## Passage
The following discusses details of models built and trained using some aspects of the technology described herein. Also discussed are quantitative and qualitative results comparing models using the technology described herein with other models. Finally, an ablation study demonstrates contribution of different parts of the architecture.
A ViT model was trained on ImageNet-21 k images, and fine-tuned on advertisement images by adversarial training. Attention maps were resized to 224×224. For aligning the ViT model's attention patterns with customer attention, the last three transformer blocks of the ViT model were trained freezing the initial ones. UMSI saliency maps were treated as real distribution, and ViT-generated attention maps were treated as fake distribution. The discriminator classified attention maps as real or fake. The goal of the ViT model was to maximally fool the discriminator. The Adam optimizer was used to minimize the adversarial loss. The batch size was set to 16 and learning rate was initialized to 0.01.
The fine-tuned ViT model was used to extract the visual and RoI features from images. The OCR text was embedded using a BERT-based encoder. A model using a framework as described herein was trained to generate action-reason statements for 300 epochs with a batch size of 128 and a learning rate of 0.001 using the Adam optimizer. While generating action-reason statements during inference, the decoder was limited to generating a maximum of 15 tokens. To extend the model to predict the topic and sentiment of a content item, the model was trained on generating the action-reason task followed by adding the topic and sentiment classification loss to the generation loss.
The ADVISE model by Ye and Kovashka (described in Keren Ye and Adriana Kovashka. 2018. Advise: Symbolism and external knowledge for decoding advertisements. In Proceedings of the European Conference on Computer Vision (ECCV). 837-855) and the framework described herein without customer attention aware features were used as baselines for the tasks. Both models were trained for a similar number of epochs with a batch size of 128 and a learning rate of 0.001 using Adam optimizer. Since the ADVISE model treats the action-reason task as a ranking task, an LSTM-based decoder was trained to generate the statements. This modified model served as the baseline for the action-reason task.
Evaluation metrics for the three tasks: The performance of the framework described herein on action-reason generation was evaluated using multiple metrics commonly used to evaluate generation tasks such as BLEUk, METEOR, ROUGE, CIDER, and SPICE. The COCO evaluation toolkit was used for calculating the results. A comparison was also performed between the framework described herein with the action-reason ranking task by the ADVISE model. To evaluate topic predictions, accuracy was used as the target metric. Sentiment prediction, similar was modeled as a multi-label classification task and use accuracy, precision, recall, and F1-score for a thorough evaluation. Further, to compare the framework described herein with prior works that model sentiment prediction as a single label task, top-1 and top-5 accuracy were also computed.

## What needs to be done
List every metric that the passage on the advertisement models names as commonly used to evaluate generation tasks.

## Material provided
First-principles data

| Crystal | Symmetry | Case | measured | Theory | Remark | Result |
|---|---|---|---|---|---|---|
| rhombohedral InAl$_{3}$As$_{2}$Sb$_{2}$ | R3m, rhombohedral | - | - | GGA-PBEsol | - | formation energy per atom -0.20 eV per atom |
| Sc2InN3 | I4/mmm | +2.25% biaxial strain in the (001) plane, other dimensions held | - | B3LYP | - | theoretical bandgap energy 2.11 eV |
| diamond (C) | - | -1% uniaxial strain along [110] | unstrained C (diamond, Fd-3m): highest zone-centre phonon = 1333 cm⁻¹ (single crystal, confocal micro-Raman) | GGA-PBEsol | without LO-TO splitting | top zone-centre optical mode 1335 cm⁻¹ |
| Mg3CdO4 | Pmmm | - | - | DFT-LDA | - | theoretical bandgap energy 1.92 eV |
| 1T-PtSe$_{2}$ | - | +1% uniaxial strain along [11-20] | - | vdW-DF2 | - | lowest optical phonon frequency at Γ (imaginary shown as negative) 136.5 cm⁻¹ |
| In3Al2PSb4 | R3m | - | - | GGA-PBEsol | - | formation energy per atom -0.11 eV per atom |
| NaLiBe2Sb2 | P-3m1 | +2.4% uniaxial strain along [11-20] | - | HSE | - | theoretical bandgap energy 1.33 eV |
| tetragonal Ag$_{4}$O$_{3}$ | I4$_{1}$/amd, tetragonal | - | - | MACE-MPA-0 (machine-learned potential) | - | volume per atom 16.9 Å^3/atom |
| monoclinic CaGeBr$_{4}$ | C2/m, monoclinic | - | - | r2SCAN+rVV10 | - | hole effective mass (harmonic mean over directions) 1.018 m0 |
| monoclinic lutetium niobium sulfide LuNbS₄ | P2/c, #13 | - | - | vdW-DF2 | - | hole effective mass (harmonic mean over directions) 0.451 m0 |
| orthorhombic TaNb$_{2}$ | Cmmm, orthorhombic | - | - | PET-MAD-S 1.6 (machine-learned potential) | - | bulk modulus K 116 GPa |
| rhombohedral In$_{5}$Al$_{2}$P$_{4}$As$_{3}$ | R3m, rhombohedral | - | - | GGA-PBEsol | - | formation energy per atom -0.27 eV per atom |
| trigonal B$_{3}$PAsSb | P3m1, trigonal | - | - | GGA-PBEsol | - | electron effective mass 0.31 m0 |
| Ag3HF2 | P-3m1 | on the lattice of Na3HF2 | - | DFT-LDA | - | DOS within ~0.2 eV of E$_{F}$ 0.109 states/eV per atom |
| Cu3Ni | I4/mmm | - | - | PET-OMat-S (machine-learned potential) | - | formation energy per atom 0.01 eV per atom |
| Na4Ag2BrCl5 | Cmmm | - | - | r²SCAN | - | mean Br–neighbor distance (6 nearest neighbors) 2.844 Å |
| monoclinic PNO | Cc, monoclinic | - | - | SCAN+rVV10 | - | theoretical minimum direct band gap 6.297 eV |
| tetragonal Y$_{6}$Pd$_{2}$Li$_{3}$Ag | I4mm, tetragonal | - | - | GGA-PBEsol | - | volume per atom 22.9 Å^3/atom |
| monoclinic HgZn$_{3}$S$_{2}$Se$_{2}$ | Pm, monoclinic | +3% uniaxial strain along [100], other dimensions held | - | GGA-PBEsol | - | lowest optical phonon frequency at Γ (imaginary shown as negative) 34.18 cm⁻¹ |
| monoclinic PbCd$_{3}$Se$_{2}$S$_{2}$ | C2, monoclinic | +4.5% shear strain between [001] and [010] | - | r²SCAN | without LO-TO splitting | top zone-centre optical mode 286 cm⁻¹ |
| MgCdZn2S4 | R3m | -3.6% uniaxial strain along [11-20] | - | SevenNet-l3i5 (machine-learned potential) | - | volume per atom 22.1 Å^3/atom |
| orthorhombic BeCdPo$_{2}$ | Pmn2$_{1}$, orthorhombic | - | - | GGA-PBEsol | - | lowest optical phonon frequency at Γ (imaginary shown as negative) 21.32 cm⁻¹ |
| Sn2S3Se | Imm2 | - | - | PET-OMAD-S (machine-learned potential) | - | formation energy per atom -0.41 eV per atom |
| cubic SrLaAgAl | F$\bar{4}$3m, cubic | - | - | vdW-DF-cx | - | volume per atom 28.0 Å^3/atom |
| monoclinic NaGaAs | C2/m, monoclinic | - | - | r²SCAN | without LO-TO splitting | top zone-centre optical mode 263 cm⁻¹ |
| trigonal Cd$_{2}$Mg$_{2}$SSe$_{3}$ | P3m1, trigonal | - | - | PET-OMAD-S (machine-learned potential) | without LO-TO splitting | top zone-centre optical mode 343 cm⁻¹ |
| HfZr3Ru4Sb4 | P-43m | - | - | r²SCAN | - | DOS within ~0.4 eV of E$_{F}$ 1.047 states/eV per atom; largest normal-mode wavenumber at the simulation cell's Brillouin-zone center 206.1 cm⁻¹; mixing enthalpy with respect to F$\bar{4}$3m HfRuSb and F$\bar{4}$3m ZrRuSb -0.211 meV per atom |
| tetragonal La$_{5}$LiS$_{8}$ | I$\bar{4}$, tetragonal | - | - | vdW-DF-cx | - | theoretical minimum direct band gap 1.915 eV |
| zinc-blende AlAs | F-43m | +0.75% biaxial strain in the (110) plane | unstrained AlAs (F-43m): density = 3.79 g/cm³ (298 K) | r²SCAN | - | crystallographic density D$_{x}$ 3.658 g/cm^3; mean nearest-neighbour (NN) spacing 2.463 Å; minimum first-shell coordination distance d$_{min}$ of Al 2.463 Å; maximum distance from Al to its first-shell neighbors 2.472 Å; out-of-plane strain ε$_{⊥}$ for the (110) orientation -0.418 % |
| monoclinic InAlB$_{2}$N$_{4}$ | Pm, monoclinic | - | - | vdW-DF-cx | doubtful: it includes the strain energy of another functional's geometry | formation energy per atom -0.86 eV per atom |
| orthorhombic Be$_{2}$Cd$_{2}$SeTe$_{3}$ | Amm2, orthorhombic | - | - | PET-MAD-S 1.6 (machine-learned potential) | - | volume per atom 26.9 Å^3/atom |
| orthorhombic Hf$_{3}$Rh$_{6}$Zn$_{2}$Ga | Immm, orthorhombic | at 15 GPa | - | r2SCAN+rVV10 | - | DOS within ~0.4 eV of E$_{F}$ 0.387 states/eV per atom |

## Response
BLEUk, METEOR, ROUGE, CIDER, SPICE